Either the characters are white-washed or coated with tonnes of black, leaving little space for flesh and blood to ooze out of the series of cardboards on display. Some look better because the others are a little too flaky. For instance, Prabhas as Raghava looks the part in terms of physique and persona, but is a little too restrained to convey the inner turmoil of a man for whom virtue is bigger than his life. The role required shedding multiple layers of Baahubali, but he has taken off only the top coat. He is further hamstrung by his Hindi dialogue delivery as it lacks the intonation and modulation required to portray the iconic character. He gets the calm and poise right but the earnestness and pain are missing.
And when one eventually starts believing in Prabhas, Sunny Singh evokes inadvertent laughter for he seems to have missed the way to the Punjabi Bagh Ramleela. It is also hard to accept Devdutta Nage as Hanuman.
In contrast to Prabhas, Saif Ali Khan seems to have been given a double dose of overacting and some padding. Reduced to a caricature, he plays Lankesh/ Raavana as a WWE fighter unleashed on a lissom Kriti Sanon. The attempt to take us into the complex mind of Raavana by letting the ten heads talk to each other remains dilettantish. There is no real dialogue between Raavana and Vibhishan or Mandodari to give us an idea of his personality.
Similarly, the combination of live-action and motion capture is a notable achievement in terms of Indian entertainment space but it doesn’t add any real spark to the storytelling. In fact, the chase scenes look utterly fake even in the context of the mythical characters.
The female voice remains feeble. Kriti Sanon as Janaki looks graceful, but Raut has hardly given her any space to make an impact on the battle between two hyper-masculine men. Mandodari (Sonal Chauhan) is sidelined as well after two customary lines.
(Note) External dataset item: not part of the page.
["placing of the adsorbate's starts, by geometry alone: 6 s on 4 vCPUs (AMD EPYC).", "relaxations with a learned potential, and not DFT, 2 runs (126 atoms): 4 to 33 s each on one shared H100.", "anneals by molecular dynamics, and relaxations with a learned potential, and not DFT, 3 runs (126 atoms): 46 to 61 s each on one shared H100.", "search for poses with the learned potential PET-MAD-S 1.6.0 and D3 (126 atoms): 2,432 s on 16 vCPUs (AMD EPYC).", "r²SCAN+rVV10 relaxation, with the learned potential PET-MAD choosing the steps, 9 runs (104 to 126 atoms): 159 to 1,667 s each on 16 vCPUs (AMD EPYC, Intel Xeon).", "r²SCAN+rVV10 single point, with a search for lower electronic states, 10 runs (104 to 126 atoms): 529 to 2,177 s each on 16 vCPUs (AMD EPYC, Intel Xeon).", "r²SCAN+rVV10 relaxation of a molecule in the DFT code, with the learned potential PET-MAD choosing the steps (22 atoms): 38 s on 8 vCPUs (AMD EPYC).", "r²SCAN+rVV10 single point of a molecule in the DFT code, with a search for lower electronic states (22 atoms): 36 s on 8 vCPUs (AMD EPYC).", "search for the step's paths with the learned potential PET-MAD and D3(BJ), 2 runs (126 atoms): 3,252 to 6,465 s each on 16 vCPUs (AMD EPYC).", "r²SCAN+rVV10 search for saddles and their ends in the DFT code, with the learned potential PET-MAD choosing the steps, 2 runs (126 atoms): 2,722 to 3,406 s each on 32 vCPUs (AMD EPYC, Intel Xeon).", "rev-vdW-DF2 single point of a molecule in the DFT code, with a search for lower electronic states (22 atoms): 27 s on 8 vCPUs (AMD EPYC).", "optB88-vdW single point of a molecule in the DFT code, with a search for lower electronic states (22 atoms): 24 s on 8 vCPUs (AMD EPYC).", "RPBE single point of a molecule in the DFT code, with a search for lower electronic states (22 atoms): 15 s on 8 vCPUs (AMD EPYC).", "rev-vdW-DF2 single point, with a search for lower electronic states, 3 runs (104 to 126 atoms): 354 to 1,303 s each on 16 vCPUs (AMD EPYC, Intel Xeon).", "optB88-vdW single point, with a search for lower electronic states, 3 runs (104 to 126 atoms): 629 to 1,677 s each on 16 vCPUs (Intel Xeon).", "RPBE single point, with a search for lower electronic states, 3 runs (104 to 126 atoms): 361 to 474 s each on 16 vCPUs (AMD EPYC, Intel Xeon).", "rev-vdW-DF2 single points on 3 structures in the DFT code, with a search for lower electronic states, 2 runs (126 atoms): 1,223 to 3,315 s each on 16 vCPUs (AMD EPYC, Intel Xeon).", "optB88-vdW single points on 3 structures in the DFT code, with a search for lower electronic states, 2 runs (126 atoms): 1,230 to 1,475 s each on 16 vCPUs (AMD EPYC).", "RPBE single points on 3 structures in the DFT code, with a search for lower electronic states, 2 runs (126 atoms): 932 to 2,129 s each on 16 vCPUs (AMD EPYC, Intel Xeon).", "r²SCAN+rVV10 force constants by finite differences in the DFT code, 8 runs (104 to 126 atoms): 743 to 9,975 s each on 16 vCPUs (AMD EPYC, Intel Xeon).", "r²SCAN+rVV10 force constants by finite differences in the DFT code (22 atoms): 1,002 s on 8 vCPUs (AMD EPYC)."]}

Raut’s technical brilliance came to notice in Tanhaji: The Unsung Warrior. Here he does show some sparks of ingenuity in capturing the dark recesses of Lankesh like when he gets a massage from snakes, but overall his imagination is a little too derivative for comfort. Raavan’s Lanka seems like the ruins of Gotham City and the monsters and primates seem to have been drawn from The Lord of the Rings and Planet of the Apes. Poor Lankesh doesn’t get to flaunt his gold either. The digitally-created Sugriv hardly carries any expression on his face, and the amorous scenes between Raghav and Sita remind one of TV commercials for fashion brands! Ajay Atul’s music raises hopes but there is little space for the lilt as Raut seems anxious to cut to action.
When it comes to the nuts and bolts of the battle, it is the same old arrows of Ramanand Sagar’s vintage that generate a bigger flash in the skies this time. But we know when (emotional) power remains constant, current is inversely proportional to voltage.